Using the matrix class documentation below, explain in one to three sentences what decides which kind of multiplication the * operator performs.

Provided text:

=== Begin Enclosure ===

R is an upper triangular matrix.
A.minor(i, k)
Usage: A.minor(i, k)
Description:
Minor for row i, column k
(Determinant of the algebraic complement)
Matrix.operators()
Usage: self.operators()
Description:
For documentation only
The following operators are defined in the class Matrix:
Op. | Function | Examples |
---|---|---|
+ | Addition | a + b; a += b |
- | Subtraction | a - b; a -= b |
* | Matrizenmultiplikation if both operands are Matrices, otherwise: Scalar multiplication | a * b; a *= b |
- | Unary minus | -a |
~ | Transposed Matrix | ~A |
| | Concatenation | A | B; A |= B |
[ ] | Index operator | A[i,k] A[i] (Row Vector) |
A.rank()
Usage: A.rank()
Description:
Rank of the matrix A
A.rowRange()
Usage: A.rowRange()
Description:
List of all row indices
A.solve(b)
Usage: A.solve(b)
Description:
Solution of the linear equation system Ax = b
b may be Vektor or column Matrix.
A.str(i,k)
Usage: A.str(i,k)
Description:
string representation of the element [i,k]
A.submatrix(i, k, m, n)
Usage: A.submatrix(i, k, m, n)
Description:
m*n Submatrix (rows i..i+m-1, columns k..k+n-1)
A.transp()
Usage: A.transp()
Description:
returns the transposed Matrix
short form: ~A
A.height()
Usage: A.width()
Description:
Number of columns of the Matrix A

=== End Enclosure ===

Given material:
=== Begin Enclosure ===

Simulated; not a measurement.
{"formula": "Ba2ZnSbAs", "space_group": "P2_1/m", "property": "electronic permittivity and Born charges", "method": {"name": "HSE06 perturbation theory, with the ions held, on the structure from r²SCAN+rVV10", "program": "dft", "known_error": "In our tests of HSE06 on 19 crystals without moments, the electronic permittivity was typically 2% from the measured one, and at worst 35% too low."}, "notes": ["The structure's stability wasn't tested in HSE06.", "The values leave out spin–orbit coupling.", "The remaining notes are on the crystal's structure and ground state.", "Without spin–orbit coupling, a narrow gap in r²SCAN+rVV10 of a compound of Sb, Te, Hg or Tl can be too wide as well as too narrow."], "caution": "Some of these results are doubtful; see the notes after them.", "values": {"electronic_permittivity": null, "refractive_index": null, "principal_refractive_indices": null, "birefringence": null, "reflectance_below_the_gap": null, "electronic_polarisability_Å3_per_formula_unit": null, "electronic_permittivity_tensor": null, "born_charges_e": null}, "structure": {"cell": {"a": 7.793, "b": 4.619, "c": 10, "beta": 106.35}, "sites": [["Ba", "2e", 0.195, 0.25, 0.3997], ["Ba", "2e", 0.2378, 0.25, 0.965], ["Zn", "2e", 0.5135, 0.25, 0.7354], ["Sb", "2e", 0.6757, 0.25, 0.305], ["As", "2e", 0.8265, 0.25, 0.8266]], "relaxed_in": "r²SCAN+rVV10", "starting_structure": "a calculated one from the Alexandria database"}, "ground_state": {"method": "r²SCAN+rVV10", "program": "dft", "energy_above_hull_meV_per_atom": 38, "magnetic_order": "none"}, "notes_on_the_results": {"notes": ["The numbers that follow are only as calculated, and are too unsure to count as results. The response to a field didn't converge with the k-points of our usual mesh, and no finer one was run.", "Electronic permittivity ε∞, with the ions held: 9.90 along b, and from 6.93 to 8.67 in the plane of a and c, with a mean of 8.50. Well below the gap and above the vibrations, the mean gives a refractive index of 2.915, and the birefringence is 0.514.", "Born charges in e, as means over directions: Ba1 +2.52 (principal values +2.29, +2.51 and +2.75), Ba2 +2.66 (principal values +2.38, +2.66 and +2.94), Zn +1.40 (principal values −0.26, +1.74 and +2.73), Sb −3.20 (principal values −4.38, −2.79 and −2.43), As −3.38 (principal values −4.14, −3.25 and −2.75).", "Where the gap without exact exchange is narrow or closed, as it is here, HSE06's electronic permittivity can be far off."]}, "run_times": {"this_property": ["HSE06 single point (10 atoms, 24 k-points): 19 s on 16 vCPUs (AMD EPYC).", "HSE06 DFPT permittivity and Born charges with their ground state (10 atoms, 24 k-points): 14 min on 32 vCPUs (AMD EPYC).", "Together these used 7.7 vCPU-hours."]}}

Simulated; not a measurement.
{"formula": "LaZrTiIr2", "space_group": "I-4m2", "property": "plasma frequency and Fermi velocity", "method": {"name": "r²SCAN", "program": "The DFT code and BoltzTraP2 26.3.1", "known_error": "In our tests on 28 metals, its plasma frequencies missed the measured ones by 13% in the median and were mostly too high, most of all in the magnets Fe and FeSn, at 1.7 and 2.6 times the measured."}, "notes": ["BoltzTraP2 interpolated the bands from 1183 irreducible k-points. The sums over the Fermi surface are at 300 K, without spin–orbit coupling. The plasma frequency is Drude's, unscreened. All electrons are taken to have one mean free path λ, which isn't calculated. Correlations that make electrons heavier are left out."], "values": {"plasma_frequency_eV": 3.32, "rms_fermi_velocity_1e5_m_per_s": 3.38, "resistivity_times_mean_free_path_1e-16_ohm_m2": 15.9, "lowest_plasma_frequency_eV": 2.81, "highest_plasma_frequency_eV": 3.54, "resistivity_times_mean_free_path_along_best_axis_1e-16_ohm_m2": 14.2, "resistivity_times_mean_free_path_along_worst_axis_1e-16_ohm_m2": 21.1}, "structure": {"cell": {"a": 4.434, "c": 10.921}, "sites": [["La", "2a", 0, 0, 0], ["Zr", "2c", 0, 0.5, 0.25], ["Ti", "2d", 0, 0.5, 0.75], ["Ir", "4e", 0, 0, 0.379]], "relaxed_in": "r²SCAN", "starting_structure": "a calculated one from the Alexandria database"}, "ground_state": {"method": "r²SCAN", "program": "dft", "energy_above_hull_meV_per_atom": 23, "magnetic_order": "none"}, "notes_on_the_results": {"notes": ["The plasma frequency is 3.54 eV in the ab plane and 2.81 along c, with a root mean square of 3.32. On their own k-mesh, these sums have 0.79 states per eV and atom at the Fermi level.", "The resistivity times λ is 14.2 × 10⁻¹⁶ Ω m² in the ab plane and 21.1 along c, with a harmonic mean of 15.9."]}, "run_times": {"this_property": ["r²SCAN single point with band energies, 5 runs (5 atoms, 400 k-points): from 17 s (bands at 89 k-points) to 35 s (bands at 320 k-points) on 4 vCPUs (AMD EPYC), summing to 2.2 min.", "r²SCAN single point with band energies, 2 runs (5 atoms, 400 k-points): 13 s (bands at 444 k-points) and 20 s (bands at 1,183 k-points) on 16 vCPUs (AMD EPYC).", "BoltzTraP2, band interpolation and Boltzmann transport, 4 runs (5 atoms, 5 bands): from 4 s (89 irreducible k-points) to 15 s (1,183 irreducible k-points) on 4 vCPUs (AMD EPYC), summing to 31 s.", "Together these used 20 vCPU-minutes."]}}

=== End Enclosure ===

Answer section:
The * operator performs matrix multiplication when both operands are matrices. In any other case it performs scalar multiplication.